It has become a rite of passage for the post-war generation of Lebanon to consider leaving the country in search of a better life. Many did leave, I am on of them.
I know very well that feeling of collective despair, that stubborn belief that the reality will never change. Intriguingly, this same despair has bred a sense of solidarity, a collective desire to escape.
TURN ON is a reflection on my last two years-leaving Lebanon and the joys and fears that come with that journey. They say you cannot hate Beirut, unless you love it first. I’ve fallen in and out of love with that city - as a resident and expat - more times than I should.
This film is dedicated to my family and friends who chose to stay. It is a visual essay on my longing to reconnect with my community but also a gratefulness to be far away from it.

― Celine Layous

The United States is an isolated place. This geographic, social and political isolation leads us to not truly pay attention to other countries’ hopes and fears.
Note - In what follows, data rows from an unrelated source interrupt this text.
First-principles data

compound, symmetry, system, theory, result, experiment
Be-Ta compound BeTa2, No. 140, -, PBEsol, lattice parameter along the a axis 5.994 Å; c 4.846 Å, "a = 6.01, c = 4.89 Å (C16)"
TiCoSi, P-62m, -, PBE, lattice parameter along the a axis 6.022 Å; c 3.713 Å, -
hafnium selenide HfSe2, No. 164, under -3% of biaxial strain in the (0001) plane, PBE+D3(BJ), lattice parameter along the a axis 3.604 Å; c 6.144 Å, "unstrained HfSe2 (1T, P-3m1): a = 3.76 Å (single crystal, 20 K, electron diffraction in EELS spectrometer)"
ordered In0.5Ga0.5As0.5P0.5, No. 156, -, PBE, lattice parameter along the a axis 4.131 Å; c 6.802 Å; crystal density 4.797 g/cc; average nearest-neighbour interatomic distance 2.467 Å; shortest interatomic distance 2.395 Å, -
Mg6As2BiSb, No. 42, "Ge incorporated on the As sublattice, 1 in 10", PBE, lattice parameter along the a axis 8.738 Å; b-axis length 9.402 Å; c 13.33 Å; average nearest-neighbor distance at the 6-coordinate dopant site 2.672 Å; per-atom volume change ΔV/V_0 -0.081 %, -
MoSeTe, Pm, "Sb substituting for Mo (next to 2 Mo, 2 Se and 4 Te), 12.5% Sb", PBE+D3(BJ), lattice parameter along the a axis 6.162 Å; b-axis length 3.382 Å; c 13.24 Å; average nearest-neighbor distance at the 8-coordinate dopant site 2.929 Å; per-atom volume change ΔV/V_0 2.734 %, -
ordered In0.5Ga0.5N, No. 166, -, PBE, lattice parameter along the a axis 3.177 Å; c 15.64 Å; crystal density 7.744 g/cc; average nearest-neighbour interatomic distance 2.217 Å; shortest interatomic distance 2.182 Å, -
ordered PtP1.75Sb0.25, No. 146, "Sn incorporated on the P sublattice (site 2 of 3), 14.3% Sn", PBEsol, lattice parameter along the a axis 8.338 Å; c 10.09 Å; average nearest-neighbor distance at the 4-coordinate dopant site 2.569 Å; per-atom volume change ΔV/V_0 5.532 %, -
scandium gallium aluminum oxide ScGa2AlO6, No. 146, -, PBE, lattice parameter along the a axis 5.081 Å; c 13.55 Å, -
Nb2CO, No. 189, "Hf incorporated on the Nb sublattice (next to 3 C and 3 O), 5.56% Hf", LDA, lattice parameter along the a axis 5.226 Å; c 5.826 Å; average nearest-neighbor distance at the 6-coordinate dopant site 2.192 Å; per-atom volume change ΔV/V_0 0.436 %, -
Ge3Si11, No. 8, -, r²SCAN, lattice parameter along the a axis 27.70 Å; b-axis length 3.882 Å; c 5.485 Å, -
NbPO5, No. 129, "As incorporated on the P sublattice, 1 in 4", PBEsol, lattice parameter along the a axis 6.505 Å; c 4.057 Å; average nearest-neighbor distance at the 4-coordinate dopant site 1.685 Å; per-atom volume change ΔV/V_0 1.800 %, -
SiGe2N4, P21/m, -, PBE, lattice parameter along the a axis 7.938 Å; b-axis length 3.045 Å; c 7.970 Å, -
VSiC2, No. 160, "Fe incorporated on the vanadium sublattice, 1 in 7", PBEsol, lattice parameter along the a axis 3.080 Å; c 15.79 Å; average nearest-neighbor distance at the 4-coordinate dopant site 1.939 Å; per-atom volume change ΔV/V_0 -0.695 %, -
cobalt copper silicide CoCuSi4, No. 166, -, PBE, lattice parameter along the a axis 3.881 Å; c 19.01 Å, -
Ag-Cd compound AgCd, No. 166, -, PBEsol, lattice parameter along the a axis 4.681 Å; c 5.753 Å; crystal density 10.05 g/cc; average nearest-neighbour interatomic distance 2.868 Å; mean nearest-neighbour (NN) distance of cadmium for a coordination number of 8 2.870 Å, -
Nb2CS2, -, "Sb incorporated on the Nb sublattice in a sheet, 1 in 14", LDA, lattice parameter along the a axis 3.248 Å; z_max − z_min of the atomic positions 5.688 Å; average nearest-neighbor distance at the 6-coordinate dopant site 2.454 Å; areal strain based on area per atom 1.636 %, -
zinc titanium oxide ZnTiO3, No. 33, "Al incorporated on the Ti sublattice, 1 in 8", PBE, lattice parameter along the a axis 5.290 Å; b-axis length 5.080 Å; c 7.617 Å; average nearest-neighbor distance at the 6-coordinate dopant site 1.953 Å; per-atom volume change ΔV/V_0 -1.945 %, -
gallium aluminum nitride Ga5AlN6, No. 156, "Si incorporated on the N sublattice (site 6 of 6), 16.7% Si", PBEsol, lattice parameter along the a axis 3.206 Å; c 16.70 Å; average nearest-neighbor distance at the 4-coordinate dopant site 2.370 Å; per-atom volume change ΔV/V_0 10.49 %, -
ordered PbS0.75Se0.25, No. 166, -, PBE, lattice parameter along the a axis 4.281 Å; c 41.95 Å; crystal density 7.510 g/cc; average nearest-neighbour interatomic distance 3.018 Å; shortest interatomic distance 3.007 Å, -
zirconium titanium nitride ZrTi2N3, No. 139, "Nb incorporated on the Ti sublattice, 1 in 10", PBE, lattice parameter along the a axis 3.115 Å; c 13.19 Å; average nearest-neighbor distance at the 6-coordinate dopant site 2.238 Å; per-atom volume change ΔV/V_0 0.638 %, -
TiMoP2, Imm2, "As substituting for P (next to 4 Mo and 2 Ti), 1 in 18", r²SCAN, lattice parameter along the a axis 3.209 Å; b-axis length 3.312 Å; c 11.17 Å; average nearest-neighbor distance at the 6-coordinate dopant site 2.544 Å; per-atom volume change ΔV/V_0 0.650 %, -
ordered InTe0.25Se0.625S0.125, No. 6, -, PBE+D3(BJ), lattice parameter along the a axis 9.639 Å; b-axis length 4.099 Å; c 12.67 Å; crystal density 5.445 g/cc; average nearest-neighbour interatomic distance 2.665 Å; interaxial angle β in the conventional cell 102.7 °, -
bismuth scandium telluride BiScTe3, No. 8, -, PBE+D3(BJ), lattice parameter along the a axis 7.283 Å; b-axis length 4.208 Å; c 10.38 Å; crystal density 6.837 g/cc; average nearest-neighbour interatomic distance 2.948 Å; mean nearest-neighbour (NN) distance of bismuth for a coordination number of 6 3.156 Å, -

Co4GeSi3 (#4), +2.4% uniaxial strain along [010] / r2SCAN meta-GGA / theoretical E_gap 0.0 eV
B2 PdIn, at 3 GPa / r2SCAN meta-GGA / density of states within about 0.2 eV of the Fermi energy 0.304 states/eV per atom / average electron speed at the Fermi level 11.30 10⁵ m/s
W3MoS8 (#44), -3% uniaxial strain along [100] / PBE+D3(BJ) / lattice parameter along the a axis 3.058 Å / unit cell dimension b 24.32 Å / cell length c 5.494 Å / crystal density 7.349 g/cm³ / average distance from each atom to its closest neighbor 2.390 Å / shortest bond length from S to its first coordination sphere 2.385 Å
Li4PCl (#166), +1% biaxial strain in the (0001) plane / DFT-LDA / atomic volume 17 Å^3/atom
vacancy-ordered double perovskite Cs2WCl6 / revPBE / theoretical E_gap 0.0 eV
Mg2Cu3O5 (#44) / GGA-PBEsol / crystal density 5.036 g/cm³ / average distance from each atom to its closest neighbor 1.952 Å / lattice parameter along the a axis 3.599 Å / unit cell dimension b 17.81 Å / cell length c 3.284 Å / average distance from the Cu site to its 4 nearest neighbors 1.944 Å
CuAu-ordered GaAlAs2 (#115) / DFT-LDA / atomic volume 22 Å^3/atom
rutile NbO2 (#136) / PW91 / density of states within about 0.2 eV of the Fermi energy 0.509 states/eV per atom
Co3PdB2 (#42), +1.5% uniaxial strain along [001] / GGA-PBEsol / maximum first-shell Co–neighbour separation r_max 2.757 Å / ⟨ε_⊥⟩ -0.563 %
InGaPSb (P3m1) / GGA-PBEsol / atomic volume 27 Å^3/atom
MnFe2Co2Ni7 (#38) / SevenNet-0 (machine-learned potential) / atomic volume 11 Å^3/atom
Th3Ge2 (#127), -2.25% biaxial strain in the (001) plane / PET-OMat-S (machine-learned potential) (remark: without LO-TO splitting) / highest optical phonon frequency at Γ 188 cm-1
Ba2InTaO6 (#225) / MACE-MPA-0 (machine-learned potential) / atomic volume 15 Å^3/atom
ZnPbSSe (#160) / GGA-PBEsol / E_form -0.5 eV per atom
Sc3In2N5 (#139), -1% biaxial strain in the (001) plane / PET-OMat-S (machine-learned potential) / lowest optical-branch frequency at the BZ center (negative for an imaginary mode) 102.8 cm-1
Ag2InGaO4 (#187) / MACE-MPA-0 (machine-learned potential) / E_form -1.2 eV per atom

While Turn On takes the negative ecological and economic realities of Lebanon and reimagines them in the West, it also tries to capture a type of community that does not exist in America. Escapism for young people in the United States is a solitary thing they do on the internet, it is not a communal gathering. The era of collective experience in the United States passed a long time ago.
When I visited Lebanon I felt a part of something bigger, even if it was just a way for young people to forget about suffering. It was a type of group connectivity that was inspiring.